» **EXERCISE 1**
According to the MySQL report below, how much time does the SEMI JOIN query consume?
» **EXERCISE 2**
Please list each distinct table name and table alias that appears in the two queries of the MySQL report.

*** SOURCE PASSAGE ***

Description:
Hi, MySQL Developers,
Please consider such two queries(SEMI/ANTI JOIN):
(1) SELECT * FROM empty_table AS e WHERE EXISTS (SELECT 1 FROM not_empty_table2 AS n WHERE n.Time_zone_id = e.Time_zone_id);
(2) SELECT * FROM empty_table AS e WHERE NOT EXISTS (SELECT 1 FROM not_empty_table2 AS n WHERE n.Time_zone_id = e.Time_zone_id);
The ANTI JOIN query return empty set quickly(0.001), but the SEMI JOIN consumes much time(11 min 18.157 sec).
Obviously, the above tow queries always returns an empty set. I think it should return an empty set quickly. However, the SEMI JOIN query waste much time. This leads to unnecessary memory consumption and query cancellation, even though the result should be deterministically empty.

*** End of SOURCE PASSAGE ***
*** LISTED RECORDS ***

Simulation summary

In$_{3}$GaSe$_{4}$ (#156) was studied in LDA (VWN) (remark: doubtful: the gap is so narrow that the bands may be crossed or inverted), where its calculated E$_{g}$ equals 0.1 eV.
Ge2PtS4Se2 (P-3m1) was studied in r2SCAN+rVV10 (remark: doubtful: so small a gap may close between the k-points), where its calculated E$_{g}$ equals 0.0 eV.
β-Si3N4 (P63/m) (+1.5% shear strain between [11-20] and [1-100]) was studied in GFN1-xTB (tight binding), where its calculated E$_{g}$ equals 4.9 eV. Experimentally, unstrained Si3N4 (amorphous) has a band gap of 5.0 eV (298 K).
KYSn2O6 (I-42m) was studied in DFT (PBEsol), where its calculated E$_{g}$ equals 1.7 eV.
Within RPBE, In3AlO6 (R3) (+4.5% shear strain between [11-20] and [0001]) is found to have a calculated E$_{g}$ of 1.5 eV.
Within DFT (PBEsol), NbN (I41md) (-1.5% biaxial strain in the (001) plane) (remark: doubtful: the gap is so narrow that the bands may be crossed or inverted) is found to have a calculated E$_{g}$ of 0.1 eV. In the lab, unstrained NbN (δ, cubic, Fm-3m) shows a band gap of 0 eV (a metal, no gap).
D019 Ti$_{3}$Ga (#194) (-0.75% uniaxial deformation along [11$\bar{2}$0]) was studied in HSEsol, where its calculated E$_{g}$ equals 0.0 eV.
A sheet of Bi2InSbTe6 was studied in DFT (PBEsol), where its calculated E$_{g}$ equals 0.6 eV.
TiSnSi$_{2}$O$_{8}$ (#143) (P3 site ordering, fraction of unlike pairs = 25%) was studied in hybrid DFT (HSE06), where its calculated E$_{g}$ equals 5.3 eV.
CsAgO (I4/mmm) (-2% biaxial strain in the (001) plane) was studied in hybrid DFT (HSE06), where its calculated E$_{g}$ equals 2.8 eV.
Within DFT (r2SCAN), Ge$_{3}$Si (#187) is found to have a calculated E$_{g}$ of 0.4 eV.
Ge3SO6 (Cmcm) was studied in HSE06@PBE, where its calculated E$_{g}$ equals 3.9 eV.
Within GFN1-xTB (tight binding), ZrTi$_{3}$S$_{8}$ (#21) (-1% (001) biaxial strain) is found to have a calculated E$_{g}$ of 0.3 eV.
Within HSE06@PBE, SiSe$_{2}$ (#72) (+1.5% equibiaxial strain in (100), other strain components zero) is found to have a calculated E$_{g}$ of 2.4 eV. Experimentally, unstrained SiSe2 (phase not stated) has a band gap of 2.4 eV.
YLuO$_{3}$ (#161) was studied in hybrid DFT (HSE06), where its calculated E$_{g}$ equals 6.0 eV.
Pb2ZrTiO4S2 (I4mm) was studied in hybrid DFT (HSE06), where its calculated E$_{g}$ equals 2.2 eV.
Within HSE06@PBE, a sheet of CaSn3O4 (on the lattice of PbSn3O4) is found to have a calculated E$_{g}$ of 2.5 eV.
Within PBE+D3(BJ), rock-salt AgCl (#225) is found to have a calculated E$_{g}$ of 0.9 eV. As measured, AgCl (Fm-3m) has a band gap of 3.0 eV.
Within HSE06@PBE, cubic LaAlO$_{3}$ (-1% (001) biaxial strain) is found to have a calculated E$_{g}$ of 4.9 eV. As measured, unstrained LaAlO3 (amorphous) has a band gap of 5.6 eV.
InAl7N8 (P4/mmm) (+3% biaxial strain in the (001) plane) was studied in HSE06@PBE, where its calculated E$_{g}$ equals 3.7 eV.
Within optB88-vdW, HfZr$_{2}$N$_{3}$ (#12) is found to have a calculated E$_{g}$ of 0.0 eV.
ScInAlN$_{3}$ (#107) (+2% uniaxial deformation along [110]) was studied in GW (G0W0 from PBE), where its calculated E$_{g}$ equals 2.0 eV.
TiMoN$_{2}$ (#156) (+2.4% (0001) biaxial strain) was studied in DFT (LDA), where its calculated E$_{g}$ equals 0.0 eV.
Within hybrid DFT (HSE06), cubic PbHfO3 (Pm-3m) (started as Pm-3m) is found to have a calculated E$_{g}$ of 3.5 eV. When PbHfO3 (perovskite, Pbam) is measured, the band gap is 3.4 eV (optical measurement).
Within DFT (LDA), elpasolite Cs2KInF6 (Fm-3m) (remark: doubtful: the k-points may have missed a band edge, or a crossing of bands) is found to have a calculated E$_{g}$ of 5.7 eV.
MnCoNi$_{2}$ (#47) (+0.75% uniaxial deformation along [010]) was studied in BLYP, where its calculated E$_{g}$ equals 0.0 eV.
Within r2SCAN+rVV10, GeZnO$_{2}$ (#166) is found to have a calculated E$_{g}$ of 0.6 eV.
Within r2SCAN+D3(BJ), Al$_{2}$PAs (#160) (-1.5% axial strain along [1$\bar{1}$00] at fixed cross-section) is found to have a calculated E$_{g}$ of 1.5 eV.
CrP (P63/mmc) was studied in DFT (PBEsol), where its calculated E$_{g}$ equals 0.0 eV.
Within DFT (PBEsol), Ag3Cu3Sn2 (Pm) (+3% uniaxial strain along [100], other dimensions held) is found to have a calculated E$_{g}$ of 0.0 eV.
Y$_{2}$PdInSn$_{4}$ (#123) (+3% axial strain along [110] at fixed cross-section) was studied in DFT (PBEsol), where its calculated E$_{g}$ equals 0.0 eV.
Within hybrid DFT (HSE06), SnSi$_{2}$Ge$_{3}$ (#44) (+2.4% equibiaxial strain in (001), other strain components zero) is found to have a calculated E$_{g}$ of 0.8 eV.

*** End of LISTED RECORDS ***

» **EXERCISE RESPONSE 1**
11 min 18.157 sec

» **EXERCISE RESPONSE 2**
- empty_table
- e
- not_empty_table2
- n